Most PepsiCo products are available at retailers, such as supermarkets, grocery stores, and convenience stores. However, customers can access company-licensed merchandise like tumblers and t-shirts through other retailers and their websites. Based on this element of the marketing mix, PepsiCo’s places for distributing its products are mostly non-online retailers.

PepsiCo’s Promotion (Promotional Mix)

PepsiCo promotes its products to attract target customers. This element of the marketing mix covers the marketing communications strategies and tactics that the company uses to reach its customers. The following are the tactics in PepsiCo’s promotional mix, arranged according to significance:

  1. Advertising
  2. Sales promotion
  3. Direct marketing
  4. Public relations

Advertising is the primary tactic for marketing communications in PepsiCo’s marketing strategy. For example, the company is popularly known for using celebrity endorsers to promote its products on TV, radio, print media, and online channels. The firm also advertises through business signages it sponsors or gives to stores and other establishments. The consumer goods firm occasionally applies sales promotions, such as package deals or discounts. Also, the company’s local offices sometimes implement direct marketing through agreements to provide products to organizations at wholesale prices. Furthermore, PepsiCo uses public relations through financial assistance and sponsorships, such as in sports events. This element of the marketing mix indicates that advertisements are the main determinant of the company’s ability to communicate with target customers and promote its food and beverage products. The strengths shown in the SWOT analysis of PepsiCo influence the effectiveness of promotion and other tactics in the company’s marketing strategy, especially in terms of brand popularity and consumer perception.

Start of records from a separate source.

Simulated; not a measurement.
{"formula": "Ba4Pd3Zn", "space_group": "Pmm2", "property": "orbital make-up of the electronic states", "method": {"name": "r²SCAN, with Löwdin's projections of the states", "program": "our DFT code", "known_error": "In our tests on 61 crystals, our DFT code and VASP agreed within 0.05 eV on a centre and 1 point on a share nine times in ten, but another choice of orbitals often changes a share by 10 to 60% of itself, and typically moves a centre by 0.1 eV, or by 0.3 for an early metal's d and 0.7 for a metal's p."}, "notes": ["Our DFT code projects the states on free atoms' orbitals, made orthogonal by Löwdin's method, and our own script averages over energy, so counts and shares are approximate.", "A shell's centre is the mean energy of the middle 80% of its filled states, over all its element's atoms, and its marks are the means around their 10% and 90% points. Its count includes its share of the bonds, so a formally empty shell has one too.", "In our tests against measurement (in arXiv:1505.05245 and arXiv:2007.11150), r²SCAN put the d states of Zn and Cd 1.6 to 3.2 eV too high.", "Energies are from the Fermi level, and states are counted down to −12 eV, or −17 for Ba 5p and Zn 3d. A shell may have gaps between its marks, so its centre is a mean and needn't be a level. Weight in a distant band can pull a mark far out, and the centre too.", "Densities of states are of both spins, and are converged to about 5%, except beside narrow peaks and in dips. Those at the Fermi level are averaged over about 0.1 eV, so beside a steep edge they take in its tail.", "The rest of the states lies in shells that aren't named, such as most elements' outer s, or in no orbital, as between the atoms. Most metals' empty p shells aren't projected on, so their neighbours' counts and shares take in part of that weight.", "The empty d shell of Ba is projected on for the shares, and not for the counts.", "The d shell of Ba is wide enough to take in part of the neighbours' states, so its weight at the Fermi level can be too high.", "These states are calculated without spin–orbit coupling, which would split Ba 5p."], "structure": {"cell": {"a": 4.516, "b": 4.667, "c": 12.186}, "sites": [["Ba", "1a", 0, 0, 0], ["Ba", "1b", 0, 0.5, 0.2931], ["Ba", "1c", 0.5, 0, 0.5118], ["Ba", "1d", 0.5, 0.5, 0.77], ["Pd", "1a", 0, 0, 0.7122], ["Pd", "1b", 0, 0.5, 0.5684], ["Pd", "1c", 0.5, 0, 0.1911], ["Zn", "1d", 0.5, 0.5, 0.0919]], "relaxed_in": "r²SCAN", "starting_structure": "a calculated one from the Alexandria database"}, "values": {"filled_shells": {"Ba 5p": {"electrons_per_atom": 6.0, "centre_eV": -14.11, "lower_mark_eV": -14.4, "upper_mark_eV": -13.8}, "Pd 4d": {"electrons_per_atom": 9.7, "centre_eV": -2.64, "lower_mark_eV": -3.1, "upper_mark_eV": -1.8}, "Zn 3d": {"electrons_per_atom": 10.0, "centre_eV": -7.43, "lower_mark_eV": -7.5, "upper_mark_eV": -7.4}}, "states_at_the_fermi_level_per_eV_per_atom": 0.57, "mean_states_per_eV_per_atom_in_ranges_from_the_fermi_level": {"−1.5 to 0 eV": 0.47, "−0.3 to 0 eV": 0.63, "0 to 0.3 eV": 0.61, "0 to 1.5 eV": 0.93}, "shares_at_the_fermi_level_percent": {"Ba 5d": 59, "Pd 4d": 6, "the rest": 35}, "states_at_the_fermi_level_per_eV_per_atom_of_its_element": {"Ba 5d": 0.67, "Pd 4d": 0.09, "Zn 3d": 0.006}}, "ground_state": {"method": "r²SCAN", "program": "our DFT code", "energy_above_hull_meV_per_atom": 31, "magnetic_order": "none"}, "notes_on_the_results": {"notes": ["Within 1.5 eV of the Fermi level the density of states, per eV and atom and averaged over about 0.1 eV, is highest (1.58) at +1.15 eV. Within 1.5 eV of the Fermi level it is lowest (0.12) at −0.55 eV."]}, "run_times": {"this_property": ["Our DFT code, r²SCAN single point with density of states, 2 runs (8 atoms, 192 k-points, 1,260-point k-mesh for the density of states): 57 to 65 s each on 16 vCPUs (AMD EPYC).", "Of these, the runs added for the analysis of the shells (methods run: r²SCAN) used 15 vCPU-minutes.", "Of these, the runs added for the analysis of the Fermi level (methods run: r²SCAN) used 17 vCPU-minutes.", "A calculation may also rest on runs that weren't added for it."]}}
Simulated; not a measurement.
{"formula": "TiFePt3", "space_group": "C2/c", "property": "magnetocrystalline anisotropy and orbital moments", "method": {"name": "r²SCAN with spin–orbit coupling, by second variation with a local stand-in for r²SCAN's exchange–correlation kernel in the spins' response", "program": "dft", "known_error": "On 20 ferromagnetic metals in our tests, given their measured structures and orders, it had the measured easy direction for 15 and the anisotropy constant within a factor of two for 10, but another order can reverse its sign."}, "notes": ["Orbital moments are means over a site's atoms, within atomic spheres, in second variation, and positive where parallel to the atom's spin.", "The anisotropy field is 2K/M, the magnetic hardness is √(K/μ₀M²), and the bound on the energy product is for a coercivity as large as that field.", "With so heavy an element, second variation can be a third off a self-consistent result.", "The finest k-mesh has 9,072 points, with 90 empty bands and a smearing of 0.1 eV.", "The anisotropy is for 0 K, and includes the dipolar energy. We haven't tested the orbital moments against measurements.", "An element's sites are numbered as they come in the structure.", "The remaining notes are on the crystal's structure and ground state.", "r²SCAN puts the magnetic metals Cr, Fe and Co too low in energy beside many of their compounds, so one that has been made can seem unstable, most of all where that element is among its competing phases.", "r²SCAN can give a metal moments that are too large, or that the real one lacks, and can choose the wrong order."], "caution": "Some of these results are doubtful; see the notes after them.", "structure": {"cell": {"a": 4.676, "b": 14.18, "c": 4.668, "beta": 107.61}, "sites": [["Ti", "4e", 0, 0.1465, 0.25], ["Fe", "4e", 0, 0.3553, 0.25], ["Pt", "4e", 0, 0.5548, 0.25], ["Pt", "4e", 0, 0.7486, 0.25], ["Pt", "4e", 0, 0.9433, 0.25]], "relaxed_in": "r²SCAN", "starting_structure": "a calculated one from the Alexandria database"}, "values": {"anisotropy_constant_MJ_per_m3": 0.5, "anisotropy_energy_meV_per_magnetic_atom": 0.23, "easy_axis": "[0.17 0 1]", "hard_axis": "[1 0 0.14]", "direction_is_clear_of_the_k_point_error": true, "anisotropy_field_T": 2.4, "magnetic_hardness_parameter": 1.51, "bound_on_the_energy_product_kJ_per_m3": 55, "spin_magnetisation_T": 0.53, "orbital_moments_μB": {"spins along [0.17 0 1]": {"Ti": -0.016, "Fe": 0.055, "Pt1": 0.028, "Pt2": 0.032, "Pt3": 0.035}, "spins along b": {"Ti": -0.006, "Fe": 0.062, "Pt1": 0.018, "Pt2": 0.027, "Pt3": 0.031}}}, "ground_state": {"method": "r²SCAN", "program": "dft", "energy_above_hull_meV_per_atom": 72, "magnetic_order": "ferromagnetic"}, "notes_on_the_results": {"notes": ["Spin–orbit coupling is added to the collinear state by second variation. In r²SCAN the spin moments within atomic spheres are Ti −0.25, Fe 3.23, Pt1 0.18, Pt2 0.17, Pt3 0.18 μB.", "The easiest direction is [0.17 0 1]. Spins along b cost 0.232 meV per magnetic atom more, and along [1 0 0.14], the hardest, 1.250. The barrier between the first two is K = 0.50 MJ/m³, to within about 0.18 from the k-points and their smearing.", "In meV per magnetic atom, the energy along b less that along [0.17 0 1] is made of +0.235 from spin–orbit coupling in second variation and −0.003 from the dipolar fields of every atom's moment (without a sample's shape). Half the change in each element's spin–orbit energy is Ti −0.023, Fe −0.498, Pt +0.622. That splits what two elements cause together equally between them, and would add up to the first part if second order were exact. Here the shares add up to +0.101, which is far from it, so they are at best a rough guide to which element causes the anisotropy."]}, "run_times": {"this_property": ["r²SCAN single point with force-theorem magnetic anisotropy, 3 runs (10 atoms, 336 k-points, spin-polarised): from 2.2 min to 41 min (9,072-point k-mesh for the non-self-consistent bands) on 16 vCPUs (Intel Xeon), summing to 50 min.", "pymatgen, Ewald sums of magnetic dipoles: 1 s on 4 vCPUs (AMD EPYC).", "Together these used 13 vCPU-hours."]}}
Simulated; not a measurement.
{"formula": "CrPt3", "space_group": "Pm-3m", "property": "relaxed structure and ground state", "method": {"name": "HSEsol", "program": "dft", "in_general": "The crystal is relaxed with density functional theory in a plane-wave PAW code, using HSEsol, a hybrid of PBEsol with a quarter of exact exchange at short range, with spin. DFT starts from a learned potential's guess (PET-MAD or PET-OMat) where that lies near the starting structure, and from the starting structure too where the guess goes far. A few collinear magnetic orders are tried wherever a moment survives, and the relaxation keeps the starting symmetry unless such an order lowers it. All this is at 0 K, for perfectly ordered crystals, without zero-point energy, spin–orbit coupling, a Hubbard U or long-range dispersion forces. Here r²SCAN relaxes each crystal first and searches its magnetic orders. HSEsol then relaxes it again on a coarser k-mesh, and its energy is corrected to the usual mesh by the change that r²SCAN shows between the two. In HSE06, where we tested it, that leaves an error of about 2 meV per atom in an insulator, and up to 20 in a metal. Where both functionals give a crystal no moments and a gap of over 0.15 eV, and r²SCAN shows that the coarser mesh displaces its structure, that is corrected in the same way.", "caveats": ["HSEsol keeps HSE06's screening length, which HSE06's authors chose partly by its agreement with 13 solids' measured band gaps."]}, "notes": ["HSEsol began from r²SCAN's result, and ran on a coarser k-mesh. Its energy is corrected to the usual mesh by the change that r²SCAN shows between the two, which in a metal leaves it uncertain by 5 to 20 meV per atom."], "caution": "Some of these results are doubtful; see the notes after them.", "structure": {"cell": {"a": 3.872}, "sites": [["Cr", "1a", 0, 0, 0], ["Pt", "3c", 0, 0.5, 0.5]], "relaxed_in": "HSEsol", "starting_structure": "a measured one from the Crystallography Open Database", "before_relaxation": {"space_group": "Pm-3m", "cell": {"a": 3.873}, "sites": [["Cr", "1a", 0, 0, 0], ["Pt", "3c", 0, 0.5, 0.5]]}}, "values": {"volume_Å3_per_atom": 14.51, "density_g_per_cm3": 18.23, "formation_energy_eV_per_atom": -0.335, "band_gap_eV": 0.0, "magnetic_order": "antiferromagnetic", "net_spin_moment_μB_per_formula_unit": 0.0, "largest_atomic_spin_moment_μB": 3.29}, "measured": ["Measured at an unlisted temperature: a = 3.873 Å (Bronger and Klemm, Zeitschrift für anorganische und allgemeine Chemie 319, 58, 1962; COD 1524103). The relaxed volume is 0.1% smaller."], "notes_on_the_results": {"notes": ["Relaxed CrPt₃: space group Pm-3m, 4 atoms in the primitive cell, 14.51 Å³ per atom, 18.23 g/cm³", "Neighbours: Cr has 12 Pt at 2.74 Å [cuboctahedron]. Pt has 4 Cr at 2.74 Å and 8 Pt at 2.74 Å [cuboctahedron]. The shortest Cr–Cr distance is 3.87 Å.", "Formation energy: −0.335 eV per atom, from antiferromagnetic bcc Cr (space group Im-3m) and fcc Pt (space group Fm-3m, ferromagnetic in the lowest state that our search found in HSEsol, unlike the real metal).", "Magnetism: antiferromagnetic, with no net moment. Spins are opposed in 1/6 of the Cr–Cr pairs at 3.87 Å and in 1/3 at 5.48 Å. The spins form (100) layers 3.9 Å apart, two up and two down. The moments within atomic spheres, whose radii are about 0.4 of each atom's shortest bond and so grow with it, are Cr ±3.29; Pt ±0.14, ±0.10 and 0.00 μB. r²SCAN searched the magnetic orders from five collinear starts, and its best with opposed spins was then relaxed in HSEsol, as were parallel spins. In HSEsol it lies 62 meV per Cr below them, give or take 80 on these k-meshes, which is too little to rank them. In r²SCAN itself, the best order with opposed spins lies 3.1 meV per Cr below parallel spins.", "The d or f electrons can settle in several states. Started with a U on them, they end 10 meV per atom lower than from the usual start, before HSEsol moves any atom, and that state is given. The U itself isn't in the result. In a metal so small a difference may come from the coarse k-mesh, so the other state may be the lower. In a magnetic alloy or element, HSEsol has several states of the d orbitals, and one of lower symmetry may lie below this one. In our tests in HSE06 one did in four of eight such metals, by 0.04 to 0.21 eV per atom. Opposed spins can themselves lower the symmetry and reach such a state, so the difference between the two orders may be off by as much.", "This state strains the crystal by up to 0.5%, which is averaged out in the structure above.", "r²SCAN had relaxed the crystal to 14.82 Å³ per atom.", "Band gap (HSEsol): none, so it is a metal."], "on_the_method": {"caveats": ["The U itself isn't in the result. In a metal so small a difference may come from the coarse k-mesh, so the other state may be the lower. In a magnetic alloy or element, HSEsol has several states of the d orbitals, and one of lower symmetry may lie below this one. In our tests in HSE06 one did in four of eight such metals, by 0.04 to 0.21 eV per atom. Opposed spins can themselves lower the symmetry and reach such a state, so the difference between the two orders may be off by as much."]}}, "run_times": {"this_calculation": ["r²SCAN single point, 12 runs (spin-polarised): from 5 s (4 atoms, 128 k-points) to 39 s (8 atoms, 432 k-points, light settings) on 4 vCPUs (Intel Xeon), summing to 3.8 min.", "r²SCAN single point, 4 runs (16 atoms, spin-polarised): from 14 s (256 k-points, light settings) to 27 s (864 k-points) on 16 vCPUs, summing to 79 s.", "r²SCAN relaxation, 2 runs (spin-polarised, 4 steps): 9 s (4 atoms, 686 k-points) and 9 s (8 atoms, 7×7×7 k-mesh) on 4 vCPUs (Intel Xeon).", "r²SCAN relaxation, 2 runs (spin-polarised): 6 s (4 atoms, 3,456 k-points, 4 steps) and 44 s (16 atoms, 196 k-points, 5 steps) on 16 vCPUs (AMD EPYC).", "r²SCAN relaxation (8 atoms, 7×7×7 k-mesh, spin-polarised, 5 steps): 36 s on 16 vCPUs (AMD EPYC).", "r²SCAN single point, 2 runs (8 atoms, 9×9×9 k-mesh, spin-polarised): 15 to 27 s each on 16 vCPUs.", "HSEsol single point, 2 runs (16 atoms, 128 k-points, spin-polarised): 8.4 to 22 min each on 32 vCPUs (AMD EPYC).", "HSEsol single point, 2 runs (4 atoms, 8×8×8 k-mesh, spin-polarised): 1.8 to 2.1 min each on 16 vCPUs.", "HSEsol relaxation (16 atoms, 128 k-points, spin-polarised, 5 steps): 95 min on 32 vCPUs (Intel Xeon).", "HSEsol relaxation (4 atoms, 8×8×8 k-mesh, spin-polarised, 5 steps): 4.7 min on 16 vCPUs (AMD EPYC).", "Together these used 70 vCPU-hours."]}}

PepsiCo’s Prices and Pricing Strategy

PepsiCo’s uses many price ranges and price points because the company has a wide product mix, which involves many product lines and brands. Approaches used to set prices are analyzed in this element of the marketing mix. PepsiCo’s main pricing strategies are as follows:

  1. Market-oriented pricing strategy
  2. Hybrid Everyday Value pricing strategy

Most of PepsiCo’s products are priced based on the market-oriented pricing strategy. In its marketing mix, the company’s objective in using this strategy is to ensure that its prices are competitive, based on other firms’ prices and prevailing market conditions. On the other hand, Hybrid Everyday Value is PepsiCo’s pricing strategy for some of its products, especially soft drinks. The company’s objective in using this pricing strategy is to close the gap between regular/everyday prices and discounted holiday prices. In this way, the company expects consumers to buy more of its soft drinks every day and not just during the holidays or special occasions. The socioeconomic trends shown in the PESTEL/PESTLE analysis of PepsiCo are considered in the company’s marketing strategy and the application of these pricing strategies.